All UCSB merchants/departments must abide by the following guidelines:

  • No electronic storage of cardholder data (on computers, or stored electronically in any database, application, or system), and credit card information (credit card number, expiration date, card verification codes, etc.) must not be transmitted via email or fax
  • Credit card terminals, if used, must be monitored and tracked at all times
  • VoIP phones (e.g. Zoom Phone) are not PCI compliant. Credit card information received over the phone for manual entry into a POS terminal may only be accepted over a phone that is not connected to any UCSB network, either by wired (Ethernet) or wireless (WiFi) connection. See Accepting Payments Over the Phone for more information
  • Designate an individual who holds the primary authority and responsibility for payment card processing
  • Pay the costs associated with payment card processing (bank and gateway fees, equipment fees if applicable, PCI compliance fees, and other fees as deemed appropriate)
  • Comply with all PCI DSS guidelines, UCOP’s Business & Finance Bulletin 49 (BUS-49), Policy for Cash and Cash Equivalents Received, and UCSB’s policies and procedures for payment card acceptance and security
  • Validate PCI compliance annually, which includes the completion of the appropriate Self-Assessment Questionnaire (SAQ) and associated processes, if applicable, as required by the University’s acquiring bank and credit card associations
  • Require all those involved with handling cardholder data, either directly or as a supervisor, to participate in PCI Security Awareness Training (available in the UCSB Learning Center) upon hire and annually thereafter
  • Notify the Campus Credit Card Coordinator promptly when a merchant credit card account is no longer needed
  • Respond to chargeback notifications and credit card company inquiries in a timely manner (within the timeframe specified on the notification)
  • Maintain the physical protection of departmental credit card receipts and the secure destruction of payment card receipts and cardholder data once a program has ended and all payments have been reconciled
  • Provide full cooperation with the University’s Campus Credit Card Coordinator and/or authorized third-party assessors whenever necessary
  • Authorize and complete deposit settlement daily (strongly recommend setting up auto-settle, where possible)

Physical Access Control

  • Credit card terminals must be kept in a secure location with limited physical access
  • Terminals need to be inspected for tampering at the start of every shift/daily, if applicable, or when putting a terminal into service for those that are stored when not in use.
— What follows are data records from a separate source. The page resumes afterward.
Relaxed structures: Ta7W5

In Ta7W5, one W atom in 10 (next to 7 Ta and 7 W) was replaced by Ti, Fe or Mo. All runs used one cell of 24 atoms, in which the atoms and the lattice relaxed.

Ta7W5 (Cmmm), relaxed in r2SCAN+SOC:
{"group": "Cmmm", "cell": {"a": 6.485, "b": 19.551, "c": 3.221}, "sites": [["Ta", "2a", 0, 0, 0], ["Ta", "4i", 0, 0.1692, 0], ["Ta", "8q", 0.2415, 0.4161, 0.5], ["W", "2b", 0, 0.5, 0], ["W", "4f", 0.25, 0.25, 0.5], ["W", "4i", 0, 0.3299, 0]]}

Ta7W5 (Cmmm), relaxed in HSE06:
{"group": "Cmmm", "cell": {"a": 6.491, "b": 19.567, "c": 3.212}, "sites": [["Ta", "2a", 0, 0, 0], ["Ta", "4i", 0, 0.1692, 0], ["Ta", "8q", 0.2404, 0.4162, 0.5], ["W", "2b", 0, 0.5, 0], ["W", "4f", 0.25, 0.25, 0.5], ["W", "4i", 0, 0.3294, 0]]}

Ti substituting for W (next to 7 Ta and 7 W) in Ta7W5 (Cmmm), 1 in 10, relaxed in r2SCAN:
24
Lattice="0 0 -6.4497 -6.4953 0 0 -3.2477 9.7731 0" pbc="T T T"
Ta -4.817 1.637 -4.842
Ta -1.678 1.637 -4.842
W -4.857 4.873 -4.824
W -1.638 4.873 -4.824
Ta -8.066 8.15 -4.825
Ta -4.924 8.15 -4.825
Ta -6.495 0.025 -3.225
W -3.248 0.005 -3.225
Ta -6.495 3.304 -3.225
W -3.248 3.329 -3.225
W -6.495 6.446 -3.225
Ta -3.248 6.477 -3.225
Ta -4.817 1.637 -1.608
Ta -1.678 1.637 -1.608
W -4.857 4.873 -1.626
W -1.638 4.873 -1.626
Ta -8.066 8.15 -1.624
Ta -4.924 8.15 -1.624
Ta -6.495 0.003 0
Ta -6.495 3.34 0
W -3.248 3.317 0
Ti -6.495 6.404 0
Ta -3.248 6.461 0
W -6.495 9.752 0

Ti substituting for W (next to 7 Ta and 7 W) in Ta7W5 (Cmmm), 1 in 10, relaxed in PBEsol:
24
Lattice="0 0 -6.4091 -6.4599 0 0 -3.23 9.7011 0" pbc="T T T"
Ta -4.797 1.626 -4.81
Ta -1.663 1.626 -4.81
W -4.834 4.84 -4.796
W -1.626 4.84 -4.796
Ta -8.029 8.085 -4.798
Ta -4.891 8.085 -4.798
Ta -6.46 0.017 -3.205
W -3.23 0.003 -3.205
Ta -6.46 3.277 -3.205
W -3.23 3.299 -3.205
W -6.46 6.407 -3.205
Ta -3.23 6.432 -3.205
Ta -4.797 1.626 -1.599
Ta -1.663 1.626 -1.599
W -4.834 4.84 -1.613
W -1.626 4.84 -1.613
Ta -8.029 8.085 -1.611
Ta -4.891 8.085 -1.611
Ta -6.46 0.004 0
Ta -6.46 3.306 0
W -3.23 3.287 0
Ti -6.46 6.371 0
Ta -3.23 6.418 0
W -6.46 9.684 0

Ti substituting for W (next to 7 Ta and 7 W) in Ta7W5 (Cmmm), 1 in 10, relaxed in r2SCAN+SOC:
24
Lattice="0 0 -6.4506 -6.4975 0 0 -3.2487 9.7722 0" pbc="T T T"
Ta -4.818 1.638 -4.842
Ta -1.679 1.638 -4.842
W -4.859 4.872 -4.824
W -1.639 4.872 -4.824
Ta -8.068 8.149 -4.826
Ta -4.927 8.149 -4.826
Ta -6.498 0.024 -3.225
W -3.249 0.005 -3.225
Ta -6.497 3.303 -3.225
W -3.249 3.33 -3.225
W -6.497 6.443 -3.225
Ta -3.249 6.476 -3.225
Ta -4.818 1.638 -1.608
Ta -1.679 1.638 -1.608
W -4.859 4.872 -1.626
W -1.639 4.872 -1.626
Ta -8.068 8.149 -1.624
Ta -4.927 8.149 -1.624
Ta -6.497 0.002 0
Ta -6.498 3.339 0
W -3.249 3.319 0
Ti -6.497 6.405 0
Ta -3.249 6.46 0
W -6.497 9.754 0

Ti substituting for W (next to 7 Ta and 7 W) in Ta7W5 (Cmmm), 1 in 10, relaxed in HSE06:
24
Lattice="0 0 -6.4364 -6.5006 0 0 -3.2503 9.7876 0" pbc="T T T"
Ta -4.812 1.638 -4.833
Ta -1.688 1.638 -4.833
W -4.859 4.878 -4.812
W -1.642 4.878 -4.812
Ta -8.063 8.167 -4.813
Ta -4.939 8.167 -4.813
Ta -6.501 0.034 -3.218
W -3.25 0.003 -3.218
Ta -6.501 3.312 -3.218
W -3.25 3.341 -3.218
W -6.501 6.444 -3.218
Ta -3.25 6.483 -3.218
Ta -4.812 1.638 -1.603
Ta -1.688 1.638 -1.603
W -4.859 4.878 -1.624
W -1.642 4.878 -1.624
Ta -8.063 8.167 -1.623
Ta -4.939 8.167 -1.623
Ta -6.501 0.005 0
W -3.25 3.331 0
Ta -6.501 3.361 0
Ti -6.501 6.391 0
Ta -3.25 6.464 0
W -6.501 9.763 0

Fe substituting for W (next to 7 Ta and 7 W) in Ta7W5 (Cmmm), 1 in 10, relaxed in r2SCAN:
24
Lattice="0 0 -6.4203 -6.4732 0 0 -3.2366 9.7043 0" pbc="T T T"
Ta -4.804 1.63 -4.817
Ta -1.669 1.63 -4.817
W -8.087 4.869 -4.821
W -4.86 4.869 -4.821
Ta -8.022 8.052 -4.832
Ta -4.924 8.052 -4.832
Ta -6.473 3.293 -3.21
W -3.237 3.286 -3.21
W -6.473 6.398 -3.21
Ta -3.237 6.421 -3.21
W -6.473 9.68 -3.21
Ta -3.237 9.688 -3.21
Ta -4.804 1.63 -1.603
Ta -1.669 1.63 -1.603
W -8.087 4.869 -1.599
W -4.86 4.869 -1.599
Ta -8.022 8.052 -1.588
Ta -4.924 8.052 -1.588
W -3.237 0.001 0
Ta -6.473 3.329 0
W -3.237 3.311 0
Ta -3.237 6.413 0
Fe -6.473 6.451 0
Ta -3.237 9.682 0

Fe substituting for W (next to 7 Ta and 7 W) in Ta7W5 (Cmmm), 1 in 10, relaxed in PBEsol:
24
Lattice="0 0 -6.386 -6.4326 0 0 -3.2163 9.6409 0" pbc="T T T"
Ta -4.781 1.62 -4.791
Ta -1.652 1.62 -4.791
W -8.036 4.837 -4.795
W -4.829 4.837 -4.795
Ta -7.979 7.999 -4.805
Ta -4.886 7.999 -4.805
Ta -6.433 3.268 -3.193
W -3.216 3.259 -3.193
W -6.433 6.364 -3.193
Ta -3.216 6.384 -3.193
W -6.433 9.618 -3.193
Ta -3.216 9.624 -3.193
Ta -4.781 1.62 -1.595
Ta -1.652 1.62 -1.595
W -8.036 4.837 -1.591
W -4.829 4.837 -1.591
Ta -7.979 7.999 -1.581
Ta -4.886 7.999 -1.581
W -3.216 -0.001 0
Ta -6.433 3.3 0
W -3.216 3.282 0
Fe -6.433 6.408 0
Ta -3.216 6.377 0
Ta -3.216 9.622 0

Fe substituting for W (next to 7 Ta and 7 W) in Ta7W5 (Cmmm), 1 in 10, relaxed in r2SCAN+SOC:
24
Lattice="0 0 -6.419 -6.4749 0 0 -3.2375 9.706 0" pbc="T T T"
Ta -4.806 1.631 -4.816
Ta -1.669 1.631 -4.816
W -8.088 4.87 -4.82
W -4.862 4.87 -4.82
Ta -8.023 8.052 -4.833
Ta -4.927 8.052 -4.833
Ta -6.475 3.292 -3.21
W -3.237 3.291 -3.21
W -6.475 6.399 -3.21
Ta -3.237 6.422 -3.21
W -6.475 9.683 -3.21
Ta -3.237 9.687 -3.21
Ta -4.806 1.631 -1.603
Ta -1.669 1.631 -1.603
W -8.088 4.87 -1.599
W -4.862 4.87 -1.599
Ta -8.023 8.052 -1.586
Ta -4.927 8.052 -1.586
W -3.237 0.004 0
Ta -6.475 3.325 0
W -3.237 3.313 0
Ta -3.237 6.414 0
Fe -6.475 6.456 0
Ta -3.237 9.683 0

Fe substituting for W (next to 7 Ta and 7 W) in Ta7W5 (Cmmm), 1 in 10, relaxed in HSE06:
24
Lattice="0 0 -6.4125 -6.486 0 0 -3.243 9.6969 0" pbc="T T T"
Ta -4.806 1.629 -4.812
Ta -1.68 1.629 -4.812
W -8.102 4.866 -4.816
W -4.87 4.866 -4.816
Ta -8.027 8.045 -4.83
Ta -4.945 8.045 -4.83
Ta -6.486 3.289 -3.206
W -3.243 3.29 -3.206
W -6.486 6.38 -3.206
Ta -3.243 6.412 -3.206
W -6.486 9.67 -3.206
Ta -3.243 9.686 -3.206
Ta -4.806 1.629 -1.601
Ta -1.68 1.629 -1.601
W -8.102 4.866 -1.596
W -4.87 4.866 -1.596
Ta -8.027 8.045 -1.583
Ta -4.945 8.045 -1.583
W -3.243 0.005 0
Ta -6.486 3.33 0
W -3.243 3.317 0
Fe -6.486 6.447 0
Ta -3.243 6.403 0
Ta -3.243 9.673 0

Mo substituting for W (next to 7 Ta and 7 W) in Ta7W5 (Cmmm), 1 in 10, relaxed in r2SCAN:
24
Lattice="0 0 -6.4437 -6.479 0 0 -3.2395 9.7729 0" pbc="T T T"
Ta -4.806 1.639 -4.832
Ta -1.673 1.639 -4.832
W -8.098 4.888 -4.834
W -4.86 4.888 -4.834
Ta -8.043 8.131 -4.835
Ta -4.915 8.131 -4.835
Ta -6.479 3.308 -3.222
W -3.239 3.324 -3.222
W -6.479 6.448 -3.222
Ta -3.239 6.466 -3.222
W -6.479 9.77 -3.222
Ta -3.239 9.768 -3.222
Ta -4.806 1.639 -1.612
Ta -1.673 1.639 -1.612
W -8.098 4.888 -1.61
W -4.86 4.888 -1.61
Ta -8.043 8.131 -1.609
Ta -4.915 8.131 -1.609
W -3.239 0.007 0
Ta -6.479 3.304 0
W -3.239 3.326 0
Mo -6.479 6.459 0
Ta -3.239 6.465 0
Ta -3.239 9.769 0

Mo substituting for W (next to 7 Ta and 7 W) in Ta7W5 (Cmmm), 1 in 10, relaxed in PBEsol:
24
Lattice="0 0 -6.4053 -6.4448 0 0 -3.2224 9.7041 0" pbc="T T T"
Ta -4.787 1.629 -4.803
Ta -1.658 1.629 -4.803
W -8.055 4.854 -4.805
W -4.835 4.854 -4.805
Ta -8.006 8.073 -4.806
Ta -4.883 8.073 -4.806
Ta -6.445 3.282 -3.203
W -3.222 3.292 -3.203
W -6.445 6.41 -3.203
Ta -3.222 6.423 -3.203
W -6.445 9.702 -3.203
Ta -3.222 9.7 -3.203
Ta -4.787 1.629 -1.602
Ta -1.658 1.629 -1.602
W -8.055 4.854 -1.6
W -4.835 4.854 -1.6
Ta -8.006 8.073 -1.599
Ta -4.883 8.073 -1.599
W -3.222 0.006 0
Ta -6.445 3.279 0
W -3.222 3.294 0
Mo -6.445 6.421 0
Ta -3.222 6.422 0
Ta -3.222 9.7 0

Mo substituting for W (next to 7 Ta and 7 W) in Ta7W5 (Cmmm), 1 in 10, relaxed in r2SCAN+SOC:
24
Lattice="0 0 -6.4425 -6.4854 0 0 -3.2427 9.7684 0" pbc="T T T"
Ta -4.81 1.639 -4.831
Ta -1.676 1.639 -4.831
W -8.105 4.886 -4.833
W -4.865 4.886 -4.833
Ta -8.049 8.127 -4.835
Ta -4.922 8.127 -4.835
Ta -6.485 3.307 -3.221
W -3.243 3.324 -3.221
W -6.485 6.443 -3.221
Ta -3.243 6.462 -3.221
W -6.485 9.766 -3.221
Ta -3.243 9.763 -3.221
Ta -4.81 1.639 -1.612
Ta -1.676 1.639 -1.612
W -8.105 4.886 -1.609
W -4.865 4.886 -1.609
Ta -8.049 8.127 -1.608
Ta -4.922 8.127 -1.608
W -3.243 0.009 0
Ta -6.485 3.302 0
W -3.243 3.326 0
Mo -6.485 6.456 0
Ta -3.243 6.461 0
Ta -3.243 9.764 0

Mo substituting for W (next to 7 Ta and 7 W) in Ta7W5 (Cmmm), 1 in 10, relaxed in HSE06:
24
Lattice="0 0 -6.4268 -6.4883 0 0 -3.2441 9.7738 0" pbc="T T T"
Ta -4.805 1.638 -4.819
Ta -1.684 1.638 -4.819
W -8.108 4.89 -4.822
W -4.869 4.89 -4.822
Ta -8.044 8.133 -4.824
Ta -4.932 8.133 -4.824
Ta -6.488 3.31 -3.213
W -3.244 3.334 -3.213
W -6.488 6.438 -3.213
Ta -3.244 6.465 -3.213
W -6.488 9.77 -3.213
Ta -3.244 9.767 -3.213
Ta -4.805 1.638 -1.608
Ta -1.684 1.638 -1.608
W -8.108 4.89 -1.605
W -4.869 4.89 -1.605
Ta -8.044 8.133 -1.603
Ta -4.932 8.133 -1.603
W -3.244 0.009 0
Ta -6.488 3.304 0
W -3.244 3.337 0
Mo -6.488 6.45 0
Ta -3.244 6.464 0
Ta -3.244 9.77 0

Relaxed structures: P-6m2 WN(10-12) on P63/mcm Zr5Al3C(10-10)

3 cells of WN(10-12) on 1 of Zr5Al3C(10-10), with [10-1-1] along [0001]; the film is strained by −1.7% and −2.8% in the plane and +2.3% along its normal. The learned potential PET-MAD placed the film on the substrate, for up to three pairs of terminations. DFT then relaxed up to 6 Å on each side of the interface, with the rest of the substrate held and the rest of the film rigid, and the same atoms of each slab alone.

The interface (12 Al, 4 C, 30 N, 30 W and 20 Zr atoms), relaxed in r2SCAN+rVV10:
96
Lattice="5.6168 0 0 0 8.2969 0 0 0 40.32" pbc="T T F"
Al 1.403 2.499 6.988
Al 4.21 5.797 6.993
Zr 2.806 0.001 7.486
Zr 0.007 8.296 7.49
Zr 4.216 3.215 8.31
Zr 1.41 5.079 8.31
Al 4.211 0.798 9.85
Zr 1.406 2.278 9.859
C 0.001 4.146 9.892
C 2.81 4.147 9.89
Zr 4.217 6.014 9.86
Al 1.407 7.496 9.853
Zr 4.214 3.213 11.483
Zr 1.407 5.08 11.484
Zr 0 0 12.252
Zr 2.808 0 12.252
Al 1.404 2.486 12.736
Al 4.213 5.811 12.736
Al 4.213 1.662 14.163
Al 1.404 6.635 14.163
Zr 0 4.148 14.647
Zr 2.808 4.148 14.647
Zr 1.404 0.929 15.443
Zr 4.2 7.364 15.469
Zr 4.202 1.826 17.018
Al 1.642 3.331 17.011
Zr 1.39 6.47 16.979
C 5.611 0.007 17.067
Al 3.927 4.94 17.078
C 2.808 8.281 17.073
Zr 1.327 1.002 18.679
Zr 4.328 7.284 18.762
Zr 0.037 4.182 19.031
Al 4.165 1.596 19.832
Al 1.549 6.728 19.767
Zr 2.806 4.141 20.089
W 0.102 0.044 21.422
W 0.147 2.815 21.468
W 0.014 5.545 21.475
N 1.55 1.45 22.334
N 1.567 4.203 22.295
N 1.518 6.958 22.318
W 3.599 1.467 22.529
W 3.571 6.963 22.573
W 3.592 4.194 22.799
N 4.933 0.062 23.482
N 4.977 2.813 23.55
N 4.971 5.601 23.559
W 1.472 0.06 23.916
W 1.462 5.593 23.927
W 1.466 2.818 23.951
N 2.861 6.976 24.741
N 2.859 1.432 24.8
N 2.818 4.209 24.812
W 4.922 1.424 25.176
W 4.938 4.205 25.244
W 4.929 6.991 25.175
N 0.728 0.056 25.998
N 0.729 2.813 26.037
N 0.733 5.6 26.033
W 2.854 0.05 26.474
W 2.859 2.819 26.48
W 2.862 5.601 26.451
N 4.248 1.444 27.315
N 4.248 4.21 27.315
N 4.248 6.975 27.315
W 0.739 1.44 27.74
W 0.739 4.206 27.74
W 0.739 6.972 27.74
N 2.158 0.06 28.579
N 2.158 2.826 28.579
N 2.158 5.591 28.579
W 4.281 0.06 29.012
W 4.281 2.826 29.012
W 4.281 5.592 29.012
N 0.065 1.444 29.895
N 0.065 4.21 29.895
N 0.065 6.976 29.895
W 2.139 1.444 30.234
W 2.139 4.21 30.234
W 2.139 6.976 30.234
N 3.56 0.063 31.032
N 3.56 2.828 31.032
N 3.56 5.594 31.032
W 0.089 0.063 31.599
W 0.089 2.829 31.599
W 0.089 5.594 31.599
N 1.472 1.445 32.229
N 1.472 4.211 32.229
N 1.472 6.977 32.229
W 3.522 1.447 32.671
W 3.522 4.212 32.671
W 3.522 6.978 32.671
N 4.696 0.063 33.408
N 4.696 2.828 33.408
N 4.696 5.594 33.408

The strained slab of P-6m2 WN(10-12) alone (30 N and 30 W atoms), relaxed in r2SCAN+rVV10:
60
Lattice="5.6168 0 0 0 8.2969 0 0 0 25.6" pbc="T T F"
W 5.614 0.059 6.887
W 5.614 2.824 6.887
W 5.614 5.59 6.888
N 1.518 1.44 7.581
N 1.518 4.206 7.581
N 1.518 6.972 7.581
W 3.532 1.44 7.942
W 3.532 4.206 7.943
W 3.532 6.972 7.943
N 4.887 0.058 8.811
N 4.887 2.824 8.811
N 4.887 5.589 8.811
W 1.428 0.058 9.23
W 1.428 2.824 9.23
W 1.428 5.589 9.23
N 2.82 1.441 10.078
N 2.82 4.207 10.078
N 2.82 6.972 10.078
W 4.905 1.44 10.498
W 4.905 4.206 10.498
W 4.905 6.972 10.498
N 0.713 0.057 11.311
N 0.713 2.823 11.311
N 0.713 5.589 11.311
W 2.83 0.059 11.783
W 2.83 2.824 11.783
W 2.83 5.59 11.783
N 4.224 1.442 12.62
N 4.224 4.208 12.62
N 4.224 6.974 12.62
W 0.715 1.439 13.044
W 0.715 4.204 13.044
W 0.715 6.97 13.044
N 2.134 0.058 13.884
N 2.134 2.824 13.884
N 2.134 5.59 13.884
W 4.257 0.059 14.317
W 4.257 2.824 14.317
W 4.257 5.59 14.317
N 0.041 1.443 15.199
N 0.041 4.208 15.199
N 0.041 6.974 15.199
W 2.115 1.443 15.539
W 2.115 4.208 15.539
W 2.115 6.974 15.539
N 3.536 0.061 16.336
N 3.536 2.827 16.336
N 3.536 5.592 16.336
W 0.065 0.061 16.904
W 0.065 2.827 16.904
W 0.065 5.593 16.904
N 1.448 1.444 17.534
N 1.448 4.209 17.534
N 1.448 6.975 17.534
W 3.498 1.445 17.976
W 3.498 4.211 17.976
W 3.498 6.976 17.976
N 4.672 0.061 18.713
N 4.672 2.827 18.713
N 4.672 5.592 18.713
In 9.16 8.733 13.098
O 8.245 10.649 13.057
Ga 4.923 5.234 13.26
O 2.38 6.492 13.404
O 2.638 0.969 13.565
O 5.24 9.917 13.641
F 7.598 2.07 13.79
O 6.411 4.393 13.824
O 10.696 7.494 13.91
Zn 5.821 8.087 13.926
O 1.18 3.846 13.983
O 7.661 7.633 13.972
Hf 6.429 0.519 14.258
O 9.265 4.505 14.426
Hf 0.005 5.564 14.395
Zn 3.442 10.33 14.365
Zn 9.626 0.611 14.452
Hf 1.214 1.926 14.618
O 2.22 8.792 14.708
O 4.301 5.337 15.048
O 5.128 1.98 15.075
Hf 3.087 6.978 15.397
O 0.428 10.993 15.39
O 8.092 0.196 15.514
Zn 8.257 6.759 15.519
O 4.859 8.026 15.639
O 10.3 2.319 15.737
Hf 5.795 3.895 15.717
O 1.466 5.858 15.926
O 2.37 2.373 16.233
O 5.802 10.84 16.211
O 9.948 5.993 16.27
O 3.077 10.755 16.294
O 7.42 2.754 16.421
O 7.076 5.363 16.386
H 10.413 1.779 16.533
Hf 9.105 3.965 16.485
Hf 1.334 9.761 16.66
Hf 4.307 1.252 16.849
O 7.599 7.949 17.032
Hf 5.77 8.969 17.173
Hf 7.749 0.888 17.343
O 4.628 3.437 17.327
O 2.471 7.854 17.316
O 10.772 8.315 17.379
O 0.062 4.088 17.574
Hf 0.591 6.439 17.682
O 9.478 10.693 17.721
Hf 1.973 3.339 17.906
O 9.247 2.078 18.241
O 5.896 1.28 18.348
O 8.584 4.663 18.287
Hf 7.029 6.059 18.338
Hf 9.01 8.815 18.336
O 5.272 7.398 18.389
O 4.46 9.9 18.53
O 7.195 10.027 18.519
O 1.269 10.681 18.48
O 3.328 1.921 18.686
O 2.136 5.191 18.729
O 0.86 2.14 19.125
Hf 10.461 0.551 19.284
O 5.94 4.85 19.34
Hf 3.558 8.151 19.349
Hf 5.214 3.023 19.433
Hf 10.035 3.668 19.454
O 10.648 5.863 19.518
O 8.309 7.191 19.488
O 1.447 7.717 19.749
O 9.983 9.463 20.021
Hf 5.874 10.702 20.041
Hf 2.485 0.675 20.086
O 6.805 2.47 20.505
O 3.599 6.587 20.65
O 4.493 1.038 20.733
O 9.803 1.938 20.733
Hf 1.503 5.778 20.653
O 2.7 9.701 20.73
O 8.723 4.493 20.776
O 5.075 9.039 20.916
O 0.626 0.175 21.028
O 0.481 3.983 21.048
O 4.261 3.692 21.136
Hf 9.27 6.352 21.148
Hf 0.685 9.065 21.207
O 7.323 10.67 21.38
O 2.282 1.92 21.722
O 0.079 6.973 21.896
Hf 7.469 3.483 22.009
Hf 0.305 2.143 22.103
O 8.01 7.623 22.096
Hf 4.384 5.495 22.203
O 6.399 5.207 22.383
O 2.25 5.637 22.543
Hf 4.136 2.146 22.649
Hf 3.896 9.127 22.587
Hf 8.193 9.538 22.668
O 1.951 8.555 22.827
O 10.207 9.399 22.811
O 4.184 0.024 23.118
O 8.844 5.381 23.108
O 6.175 2.353 23.264
O 8.887 2.613 23.293
O 4.79 7.362 23.278
O 4.027 4.054 23.618
O 0.595 0.668 23.741
O 0.434 3.247 23.826
Hf 7.248 6.594 23.812
Hf 1.344 6.862 23.839
O 7.262 8.656 24.27
O 8.606 10.925 24.264
Hf 9.72 4.197 24.549
O 3.209 1.833 24.56
Hf 7.511 1.708 24.697
Hf 10.496 10.242 24.705
O 6.126 0.186 24.93
O 10.921 5.902 24.913
O 3.736 9.191 24.866
O 5.75 5.782 25.001
O 2.796 6.295 25.063
O 0.58 8.497 25.249
Hf 4.12 0.112 25.263
Hf 1.174 1.881 25.286
O 8.047 3.509 25.512
O 8.385 6.28 25.514
Hf 3.869 4.297 25.591
Hf 4.479 7.372 25.596
Hf 7.274 9.887 26.088
O 10.842 0.553 26.22
O 10.6 3.112 26.205
O 9.283 9.145 26.226
O 5.306 3.123 26.336
O 2.173 3.504 26.283
Zn 6.76 4.691 26.313
Hf 10.024 7.107 26.36
O 2.384 0.306 26.517
O 6.039 8.278 26.564
O 7.92 0.958 26.657

A reaction's end (FGa10HHf40In30O160Zn20), relaxed in HSE06:
262
Lattice="11 0 0 0 11 0 0 0 26.6804" pbc="T T T"
O 4.345 5.761 0.33
In 1.725 9.231 0.278
O 5.045 0.01 0.543
O 3.484 8.272 0.728
Ga 0.84 4.061 0.756
O 10.516 5.378 0.917
In 9.646 1.809 0.963
Zn 5.068 1.872 1.106
O 0.417 7.768 1.122
O 7.03 5.301 1.437
Zn 6.914 7.395 1.431
O 7.445 9.647 1.473
O 8.87 7.343 1.574
In 9.631 9.384 1.804
O 0.605 2.578 1.916
O 0.719 10.189 1.924
In 1.899 0.925 1.967
O 1.945 5.046 1.977
In 4.848 9.509 1.975
In 3.668 6.508 2.107
Zn 7.226 0.395 2.292
In 8.902 5.265 2.348
O 3.562 2.141 2.432
Ga 0.743 6.448 2.405
O 9.248 0.397 2.49
O 6.443 2.271 2.517
Zn 5.945 4.121 2.46
O 9.174 3.203 2.77
O 5.382 7.616 2.762
O 3.119 10.395 2.961
Zn 3.028 3.801 3.285
O 2.131 7.338 3.276
O 4.605 5.028 3.453
O 5.784 10.694 3.553
O 10.505 5.956 3.658
In 1.555 9.224 3.746
Zn 4.238 0.847 3.841
O 10.277 9.093 3.9
Zn 7.775 2.417 3.967
In 0 3.37 3.994
O 7.905 5.635 4.229
O 0.662 1.295 4.305
In 9.954 0.114 4.537
In 5.765 6.586 4.659
In 9.237 7.383 4.672
O 1.854 3.964 4.779
O 8.021 0.67 4.95
O 7.276 8.097 4.869
In 6.634 9.934 5.338
O 3.482 1.348 5.485
O 9.812 3.7 5.641
O 7.081 3.086 5.671
O 3.853 6.907 5.724
Ga 8.091 4.654 5.837
O 1.858 9.193 5.802
In 1.531 1.229 6.247
In 2.611 5.262 6.213
O 6.313 5.491 6.322
O 4.733 9.722 6.334
O 10.682 0.053 6.541
O 9.883 7.954 6.542
Ga 3.386 8.452 6.599
Zn 5.505 3.583 6.849
Ga 4.255 0.429 6.896
In 7.623 1.424 6.96
Zn 0.305 9.184 6.985
O 7.444 10.363 7.207
O 5.568 1.575 7.406
O 8.796 5.348 7.428
O 1.019 5.564 7.448
O 3.824 4.227 7.474
In 10.573 4.018 7.653
O 2.713 0.34 7.861
O 0.854 2.316 7.915
Ga 9.12 7.091 7.931
O 9.083 2.315 8.063
Zn 6.434 6.05 8.127
O 2.956 8.11 8.397
In 10.306 0.573 8.582
O 7.522 7.6 8.724
O 6.354 4.057 8.762
O 0.522 9.756 8.876
Zn 1.398 6.703 8.991
In 7.043 9.733 9.119
O 10.377 7.046 9.27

Note: For most campus merchants, the Campus Credit Card Coordinator’s office is responsible for thorough periodic inspections required for PCI compliance validation. For more information, request a copy of “UCSB Device Inspection Guidelines” from the Coordinator
  • Cardholder information (receipts, reports, supporting documentation, etc.) must be secured and limited to only those individuals whose job requires such access
  • "Media” refers to all paper and electronic media containing cardholder data. Most UCSB departments should never have a need to store cardholder data on any media (and NEVER electronically). See “Storage of Cardholder Data” below, and contact the Coordinator with any questions
    • Strict control must be maintained over the internal or external distribution of any kind of media
    • Media must be classified so that the sensitivity can be determined, and it can be adequately safeguarded if it contains sensitive data
    • Physically secure paper media containing sensitive cardholder data at all times (e.g. locked down). A secure location would minimally be defined as one that is not accessible to the public, particularly if authorized personnel are not always available to monitor security
    • Management’s approval must be obtained prior to moving media, especially when media is distributed to individuals. Logs must be maintained to track all media that is moved from a secured area, and media must be safeguarded during transport
    • Destroy media containing cardholder data when no longer needed in accordance with PCI DSS guidelines
  • Secure locations must have physical access controls (key cards, door locks, etc.) that prevent unauthorized entry, particularly during periods outside of normal work hours, or when authorized personnel are not present to monitor security
  • Develop procedures to help all personnel easily distinguish between employees and visitors

Personnel Access Control

  • Passwords should be added for refunds/voids, where possible (used by someone other than who is processing charges).
  • Restrict access to cardholder data by business need-to-know basis.
  • Limit access to system components and cardholder data to only those individuals whose job requires such access.
  • Restrict access rights to privileged user IDs to the least privileges necessary to perform job responsibilities.
  • Assign privileges based on individual personnel’s job classification and function.
  • Establish an access control system for systems components with multiple users that restricts access based on a user’s need to know, and is set to deny all unless specifically allowed.
  • Strong security must be used for all applications, devices, and systems (including shared or dedicated web servers hosting e-commerce sites) in the Cardholder Data Environment (“CDE”), including at a minimum:
    • All default passwords must be changed prior to deploying a system or device.
    • Any unnecessary generic or default user accounts must be removed or disabled prior to deploying a system or device.
    • User IDs and/or passwords must never be shared for any reason.
    • All system access requires at a minimum a User ID and strong password.
    • Passwords must at a minimum have seven or more characters, and contain at least one letter and one number.
    • All access must be immediately terminated when an employee or contractor leaves the company.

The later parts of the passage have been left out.